I am interested in doing a video about the geometry of the Riemann zeta function, which is to include diagrams of the critical strip. In all of the diagrams I've seen, zeros are isolated points. I'm not sure that has been proven.
An earlier question referred to the article https://phys.org/news/2017-04-insight-math-million-dollar-problem-riemann.html which states without reference that "One of the most helpful clues for proving the Riemann hypothesis has come from function theory, which reveals that the values of the imaginary part, t, at which the function vanishes are discrete numbers." One of the answers indicated that "discrete" means "isolated."
Can anyone provide a reference for that claim?
Should I draw possible zeros (symmetrically across $\Re(s) = 1/2$) as points, line segments of constant $\Re(s)$, line segments of constant $\Im(s)$, and disks?

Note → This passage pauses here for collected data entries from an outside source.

2H-carborundum / LDA / lattice constant a 3.056 Å / lattice constant c 5.016 Å; vs experimental value: a = 3.08, c = 5.05 Å (2H (wurtzite))
SnGeSeTe [Cm], (010) surface, 4.2 Å film / PBEsol / ionization energy 4.56 eV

When trigonal PbCdSSe (No. 156) (with the lattice vectors of PbHgSSe) is calculated with PBEsol, the calculated smallest valence-to-conduction band gap at the same k-point is 1.331 eV.

When trigonal ZrHf$_2$SSe$_5$ (No. 156) is calculated with r²SCAN+rVV10, the calculated smallest valence-to-conduction band gap at the same k-point is 1.229 eV.

When trigonal Ba$_3$CaTa$_2$O$_9$ (No. 164) (sheared by +1.5% between the [1$\bar{1}$00] and [11$\bar{2}$0] axes) is calculated with PBEsol, the wavenumber of the lowest-lying optical phonon at the Brillouin zone centre (negative if imaginary) is -29.09 cm⁻¹, the ⟨ε$_∞$⟩ is 4.625 and the polarization-averaged long-wavelength refractive index is 2.151.

When tetragonal Ti$_3$Mo$_2$Zn (No. 123) is calculated with r2SCAN, the formation enthalpy is -0.14 eV atom⁻¹.

When hexagonal Hf$_2$Al (No. 189) is calculated with PBEsol, the volume per atom is 19.8 Å3/atom.

We ran SevenNet-0 (machine-learned potential) on Rb3LaCl6 (R-3) and found that its formation enthalpy is -2.24 eV atom⁻¹.

When BeAg2TiS4 (I-42m) (-1% uniaxial strain along [100]) is calculated with PBEsol, the wavenumber of the lowest-lying optical phonon at the Brillouin zone centre (negative if imaginary) is 45.71 cm⁻¹.

We ran r2SCAN on MgIn2GeN4 (I-42m) (-0.5% biaxial strain in the (100) plane) and found that its strain energy E$_s$ is 0.409 meV per atom and its ⟨σ$_∥$⟩ (tension positive) is -0.969 GPa.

DFT results

Within vdW-DF-cx, BiSF (P3m1) is found to have a lowest ω_opt(Γ) (< 0 if imaginary) of 153.4 cm⁻¹.

MgTiF₆ (magnesium fluorotitanate) (C2/m) was studied in SevenNet-0 (machine-learned potential), where its formation energy equals -3.47 eV per atom.

In₂GaAlSb₄ (P4̄m2) was studied in PBEsol (remark: without LO-TO splitting), where its maximum zone-center phonon frequency (no LO-TO splitting) equals 309 cm⁻¹.

Within HISS, CrB-type scandium monosilicide (Cmcm) is found to have a lowest ω_opt(Γ) (< 0 if imaginary) of 198.0 cm⁻¹.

compound	symmetry	measured	functional	remark	result
Rh2TeS2	Pbcn	-	DFT-r2SCAN	-	heat of formation -0.46 eV per atom
monoclinic Zn2CoMnO4	Pc	-	r²SCAN+U+rVV10	-	maximum atomic magnetic moment μ_max 3.96 μ_B; volume magnetization μ_0M 0.00 T; energy of the lowest non-ferromagnetic order relative to the ferromagnetic state -99 meV per magnetic atom
Li3SrMnN3	R-3	volume 11.82 Å³/atom (diffraction)	DFT-PBE	-	atomic volume 11.7 Å^3/atom
orthorhombic LaFeO3	Pnma	density 6.63 g/cm³ (orthorhombic)	DFT-r2SCAN	-	mass density 6.64 g/cm³; formation energy ΔE_cp relative to the most competing phases -70 meV atom⁻¹; cohesive energy E_c 6.21 eV per atom
rhombohedral Mn2Ni2Ga	R-3m	-	DFT-r2SCAN	-	net magnetization 0.00 μ_B/atom
triclinic BaCuNiO3	P-1	-	DFT-r2SCAN	the magnetic order is undecided	maximum atomic magnetic moment μ_max 0.72 μ_B; volume magnetization μ_0M 0.00 T; spin polarization ratio at the Fermi energy (absolute value) 81 %; energy of the lowest non-ferromagnetic order relative to the ferromagnetic state -0.5 meV per magnetic atom
hexagonal TiNb3S6	P6322	-	DFT-PBE	-	mass density 4.74 g/cm³; formation energy ΔE_cp relative to the most competing phases -18 meV atom⁻¹; cohesive energy E_c 5.74 eV per atom; density of states at the Fermi level 0.51 per eV per atom
triclinic RbHSO4	P1	-	QSGW	-	minimum vertical gap E_g,dir in qsGW 10.93 eV
tetragonal LiSc2Si2	P4/mbm	-	DFT-PBE	-	heat of formation -0.63 eV per atom
cubic BeAl2S4	Fd-3m	-	DFT-HSE06	-	computed smallest valence-to-conduction band separation at the same k-point 3.20 eV
trigonal ordered Cs1.5K1.5As	P3m1	-	DFT-PBE	-	atomic volume 44.5 Å^3/atom
tetragonal TiNb4	I4/m	-	DFT-r2SCAN	-	bulk modulus 159 GPa; elastic shear modulus 23 GPa; Young modulus 67 GPa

Simulation summary

DFT-LDA predicts that the Sc$_{3}$FeIn$_{3}$Ge$_{2}$ (10-10) surface (#189) (6.1 Å thick film) has a density of states within about 0.2 eV of the Fermi level of 0.650 states/eV per atom, a spin polarisation near the Fermi level of -30.87 % and a largest spin moment on one atom of 2.018 μB. rMS-RPBEl gives Sr$_{2}$Pd$_{4}$P$_{3}$Sb (#115) a density of states within about 0.4 eV of the Fermi level of 0.475 states/eV per atom.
DFT results

Crystal, Symmetry, System, Functional, Result
CoIr2W, I4/mmm, spins up-up-down-down, r2SCAN meta-GGA, density of states within about 0.4 eV of the Fermi energy 0.626 states/eV per atom; highest spin magnetic moment among all atomic sites 1.791 μ_B
NbS, P4/nmm, -, r2SCAN meta-GGA, formation energy -0.9 eV/atom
Simulation summary

- MoSSe (P6̄m2, no. 187), (0001) in-plane biaxial strain of -1%: PBE+D3(BJ) volume per atom 18.1 Å3/atom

Q: What does GLLB-SC give for willemite-II Si3N4 (I-43d)?
A: The calculated VBM–CBM gap is 6.8 eV.
In experiments on Si3N4 (amorphous), the band gap is 5.0 eV (stoichiometric).

Q: What does LDA give for K (R-3m, No. 166)?
A: The density of states within about 0.2 eV of the Fermi energy is 0.804 states/eV per atom.

Q: What does PBE+D3(BJ) give for Cl6HfPt (P312, No. 149) (P = 3 GPa)?
A: The V/N is 21 A^3/atom.

Q: What does PET-MAD-S 1.6 (machine-learned potential) give for InGaN2 (P3m1) (-1.5% uniaxial strain along [1-100])?
A: The E_strain is 2.005 meV atom⁻¹ and the uniaxial stress (+ tensile, − compressive) is -3.076 GPa.

Q: What does LDA give for AlBN2 (Pmm2) (at 3 GPa)?
A: The electron band mass is 0.47 m₀.

Task: estimate the HSE06@PBE result for ordered SnPbS0.5Se1.5 (Pm, No. 6).
Answer: calculated VBM–CBM gap 1.1 eV

Task: estimate the PET-OMAD-S (machine-learned potential) result for hcp Ag (P63/mmc) (-3.6% biaxial strain in the (0001) plane).
Answer: minimum optical phonon frequency ω_min at the Γ point (imaginary modes negative) 62.95 1/cm

Q: What does PET-OMAD-S (machine-learned potential) give for wurtzite SeZn?
A: The K_0 is 64 GPa.
Experiment gives SeZn (F-43m) a bulk modulus of 64.57 GPa.

Task: estimate the PBEsol result for α-quartz-type BeF2 (ε_biax = +1.5% in the (0001) plane, all other strains zero).
Answer: E_strain -0.126 meV atom⁻¹ and average of the two in-plane principal stresses (tension taken as positive) 0.683 GPa

Q: What does PBE give for O6ScSr2Ta (Pmm2, No. 25) (under uniaxial strain of +1.5% in the [100] direction) (remark: doubtful)?
A: The longest center-to-vertex distance in the Ta coordination polyhedron is 2.069 Å.

Q: What does PBEsol give for Fe3O6Se (R3, No. 146) (in the unit cell of Fe3SO6)?
A: The largest atomic spin magnetic moment is 3.602 μ_B.

Q: What does PBEsol give for zinc-blende CdTe (F-43m)?
A: The V/N is 34 A^3/atom.
Measurements on it find a volume of 34.01 Å³/atom (diffraction).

First-principles data

At the DFT (PBEsol) level, a foreign Mn atom on the (100) crystal face of Cu (Fm-3m) (surface: vicinal (9 -1 1), unreconstructed, step direction: [011], terrace width: 11.4 Å, coverage: 1 Mn per 7.6 Å of step, site: step-attached adatom) shows a magnetic moment on the Mn atom of 4.1 Bohr magnetons.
Ru(0001), with a full layer of H in fcc hollows, C atom (bonded to 2 H, N and C) of intact adsorbed BuNH2, coverage 0.99 per nm² by r²SCAN ΔSCF on r²SCAN+rVV10 geometries (remark: not checked against measurements) → initial-state part of the C 1s shift (relative to C bonded to 2 H, N and C in gaseous BuNH2, after adding the adsorbate-free surface's work function) 1.54 eV
dehydrated amorphous SiO2 surface exposing strained silicon atoms and bearing 1.4 free OH groups per square nanometer, C atom (bonded to 3 H and C) of intact adsorbed MeCHO, 0.69 nm⁻² coverage by r²SCAN ΔSCF on r²SCAN+rVV10 geometries (remark: not checked against measurements; one small patch, and a learned potential made the glass; the surface is metastable, as it has a lower form; at best metastable, as a reacted form is lower) → initial-state part of the C 1s shift (relative to C bonded to 3 H and C in gaseous MeCHO) 1.48 eV
clean TiN(100), C atom (bonded to 3 H and C; one of 3 alike) of intact adsorbed AlEt3, 0.86 nm⁻² coverage by r²SCAN ΔSCF on r²SCAN+rVV10 geometries (remark: not checked against measurements) → initial-state part of the C 1s shift (relative to C bonded to 3 H and C in gaseous AlEt3, after adding the adsorbate-free surface's work function) -0.13 eV
clean Mo(110), C atom (bonded to 3 H and Si; one of 3 alike) of intact adsorbed SiMe3(OEt), 0.89 nm⁻² coverage by r²SCAN ΔSCF on r²SCAN+rVV10 geometries (remark: not checked against measurements) → initial-state part of the C 1s shift (relative to C bonded to 3 H and Si in gaseous SiMe3(OEt), after adding the adsorbate-free surface's work function) 1.65 eV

DFT results

crystal, space group, system, method, result
AlBN2, P3m1, -4.5% biaxial strain in the (0001) plane, GGA-PBEsol, "energy relative to the unstrained cell 68.15 meV/atom; mean in-plane stress, positive in tension -32.15 GPa"
PdAu3, I4/mmm, -0.75% uniaxial strain along [001], PET-OMat-S (machine-learned potential), "energy relative to the unstrained cell 0.092 meV/atom; uniaxial stress, positive in tension -0.227 GPa"
Ga2AlAsSb2, Imm2, -2% biaxial strain in the (001) plane, r²SCAN, "energy relative to the unstrained cell 7.126 meV/atom; mean in-plane stress, positive in tension -2.135 GPa"
Ga4PAs2Sb, Amm2, +2% uniaxial strain along [010], GGA-PBE, "energy relative to the unstrained cell 2.787 meV/atom; uniaxial stress, positive in tension 1.879 GPa"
{"compound": "NiSi3P4", "space_group": "I-42m, #121", "system": "neutral nickel-on-silicon antisite (site 2 of 2), 32-atom cell, from the pure elements", "method": "DFT (PBEsol)", "formation energy E_f [eV]": 0.04}
{"compound": "Ga4AlSb5", "space_group": "Imm2", "system": "(100) surface, 4.3 Å film", "method": "DFT-LDA", "E_surf [J/m2]": 0.56}
{"compound": "Ta3NbC4", "space_group": "P-6m2, #187", "system": "chlorine at the carbon position (next to 5 Ta), 1 in 16", "method": "MACE-MPA-0 (machine-learned potential)", "ΔE_sub [eV]": 2.33}
{"compound": "IrO2", "space_group": "P42/mnm, #136", "system": "neutral native oxygen interstitial, 24-atom cell", "method": "DFT (PBE)", "density of electronic states g(E) within roughly 0.4 eV on either side of the Fermi level [states/eV per atom]": 0.480}
{"compound": "CSi3 (11-20)", "space_group": "R3m, #160", "system": "6.7 Å film", "method": "PET-OMAD-S (machine-learned potential)", "E_surf [J/m2]": 1.05}
{"compound": "BN", "space_group": "Fmm2, #42", "system": "atomically thin sheet, 3 layers", "method": "rev-vdW-DF2", "mean distance to the closest neighbouring atom [angstrom]": 1.449, "vertical distance between the top and bottom atoms [angstrom]": 6.618, "avg. interlayer spacing [angstrom]": 3.308}
{"compound": "Ga3Al3As2N4", "space_group": "Cm, #8", "method": "PET-OMAD-S (machine-learned potential)", "shear modulus (VRH average) [GPa]": 77.40, "E_Hill [GPa]": 194.7, "ω_max(Γ) of the simulation cell [1/cm]": 637.2, "E_mix (ref. GaAlN2 and GaAlAs2, both P3m1) [meV/atom]": 160.6, "Poisson's ratio (Voigt–Reuss–Hill average)": 0.258, "longitudinal wave velocity of the polycrystalline aggregate [km/s]": 6.931}
{"compound": "HfMoN2", "space_group": "Pnnm", "system": "(100) surface, 5.0 Å film", "method": "DFT (PBEsol)", "vacuum work function [eV]": 4.18}
{"compound": "CsKCd2Cl6", "space_group": "Fm-3m", "method": "HSE06@PBE", "computed band gap [eV]": 3.08}
{"compound": "YNbO4 (001)", "space_group": "P2/c, #13", "system": "10.6 Å film", "method": "DFT (PBE)", "EA [eV]": 3.74}
{"compound": "ZrTiSi4 (110)", "space_group": "F222, #22", "system": "6.4 Å film", "method": "r2SCAN meta-GGA", "density of electronic states g(E) within roughly 0.2 eV on either side of the Fermi level [states/eV per atom]": 0.476}
{"compound": "Ga6P3Sb2As", "space_group": "Pm, #6", "method": "MACE-MPA-0 (machine-learned potential)", "shear modulus (VRH average) [GPa]": 33.18, "E_Hill [GPa]": 84.48, "ω_max(Γ) of the simulation cell [1/cm]": 336.6, "E_mix (ref. Ga2PAs and Ga2PSb, both Pm) [meV/atom]": 8.670, "Poisson's ratio (Voigt–Reuss–Hill average)": 0.273, "empirical-model Hv [GPa]": 5.010}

Simulation summary

At the DD-r2SCANH level, Pb substituting for Sc in Sc6TeO12 (R-3) (1 in 12) shows a calculated widest gap near the Fermi level of 2.174 eV, a calculated gap between filled and empty levels of 1.809 eV, a net spin moment of the cell of 1 μB and a largest spin moment on one atom of 0.331 μB.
When monoclinic SrCeI4 (C2/c, #15) is calculated with PBEsol, the magnetization M is 0.2 μB/atom.

We ran r2SCAN on a (001) slab of HfVO4 (approximately 10 Å in thickness, {110}-oriented with respect to the parent tetragonal axes) and found that its magnetization M is 0.2 μB/atom.

When FeCo5Ni12 (Cmmm) is calculated with r²SCAN+rVV10, the magnetization M is 1.1 μB/atom.

When the (11-20) surface plane of hexagonal CoO (P63mc, #186) (film thickness 8.6 Å) is calculated with HSEsol (remark: not the ground state), the magnetization M is 1.2 μB/atom.

We ran PBEsol on the (010) surface plane of monoclinic Fe5Sn (C2/m, #12) (film thickness 8.2 Å) and found that its magnetization M is 2.0 μB/atom.

When NpB12 (Fm-3m) is calculated with PBEsol+SOC (remark: doubtful), the magnetization M is 0.0 μB/atom.

When tetragonal Zr4VCN4 (I4mm, #107) is calculated with HSE06, the magnetization M is 0.2 μB/atom.

When the (11-20) surface plane of rhombohedral Mn2AuC (R-3m, #166) (film thickness 7.2 Å) is calculated with PBEsol, the magnetization M is 1.3 μB/atom.

When tetragonal CrPd2Ag (P4/mmm, #123) is calculated with r2SCAN, the magnetization M is 0.9 μB/atom.

When TaMn2S6 (C2/m) is calculated with r2SCAN (remark: doubtful: the k-mesh, or the interpolation on it, may be too coarse), the magnetization M is 0.6 μB/atom.

When monoclinic Co2Cu3 (C2/m, #12) is calculated with r²SCAN+rVV10, the magnetization M is 0.7 μB/atom.

When orthorhombic Co2Ru4Ge2Si (Amm2, #38) is calculated with optB88-vdW, the magnetization M is 0.5 μB/atom.

When monoclinic FePt (C2/m, #12) is calculated with LDA, the magnetization M is 1.5 μB/atom. In experiments on FePt (P4/mmm), the saturation moment per atom is 1.7 μB (magnetization).

We ran PBEsol on the (110) surface plane of cubic NbMnCoGa (F-43m, #216) (film thickness 10.4 Å) and found that its magnetization M is 0.4 μB/atom.

When an isolated sheet of rhombohedral CrCl3 (2 ML) is calculated with r2SCAN, the magnetization M is 0.8 μB/atom.

We ran HSE06 on the (110) surface plane of tetragonal Mn2Fe3Pt2Ni3 (P4mm, #99) (film thickness 5.5 Å) (remark: not the ground state) and found that its magnetization M is 2.2 μB/atom.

| Crystal | Symmetry | Case | Method | Remark | Defect formation energy [eV] |
|---|---|---|---|---|---|
| Pb2MoWO8 | I-4, tetragonal | Va_Pb⁰ defect (site 2 of 2), 24-atom simulation cell, with respect to the elemental phases | GGA-PBE | doubtful: it includes the strain energy of another functional's geometry | 5.02 |
| AlCl3 | C2/m, monoclinic | Li_i⁰ defect, biaxially strained by +2.4% in the (001) plane, supercell of 32 atoms, chlorine-rich | r2SCAN+rVV10 | doubtful: it includes the strain energy of another functional's geometry | 0.79 |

| compound | case | theory | remark | shortest distance from the central silicon atom to a ligand oxygen atom [Å] | maximum centre-to-ligand Si–O distance [Å] | angle O-Si-O [°] |
|---|---|---|---|---|---|---|
| gaseous Si(OEt)2⁻ | doublet, anion of: diethoxosilicon | ωB97X-D3(BJ) | more diffuse functions might bind the anion more; the ion is at best metastable | 1.719 | 1.745 | 96 |
| gaseous SiO(OH) | name: hydroxooxosilicon | ωB97X-D3(BJ) | - | 1.525 | 1.631 | 127 |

First-principles data

1. HfTiPb2O6 in P4/mmm: SevenNet-0 (machine-learned potential) C44 74.97 GPa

compound	space group	functional	result	lab value
Bi2Te3	Immm	r2SCAN+rVV10	rigidity modulus 18 GPa; modulus of elasticity 46 GPa	Bi2Te3 (R-3m): shear modulus 18 GPa (polycrystal, 300 K, resonant ultrasound), Young's modulus 47 GPa (polycrystal, 300 K, resonant ultrasound)
tetragonal Ga₂LaRh₂ (101)	P4/nmm, tetragonal	DFT (r2SCAN)	vacuum work function 3.2 eV	-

Crystal  Symmetry  Case  Method  Electron band mass [m_0]
monoclinic benzene (C$_6$H$_6$)  -  under biaxial strain of +1.5% in the (001) plane  HSE06+D3  1.40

Let $a+ib$ be a non-trivial zero of $\zeta$, say with $b>0$. Then any zero with imaginary part between $b/2$ and $2b$ lies in the box $$B=\{x+iy:0\le x\le1,b/2\le y\le 2b\}.$$ The box $B$ is compact, and $\zeta$ is holomorphic on an open set containing $B$. As the zeros of a holomorphic function are isolated, then $\zeta$ has finitely many zeros on $B$. Therefore there are only finitely many numbers in the interval $[b/2,2b]$ which are imaginary parts of zeros, and so there's an open interval centred at $b$ in which $b$ is the only possible imaginary part of a zero of $\zeta$.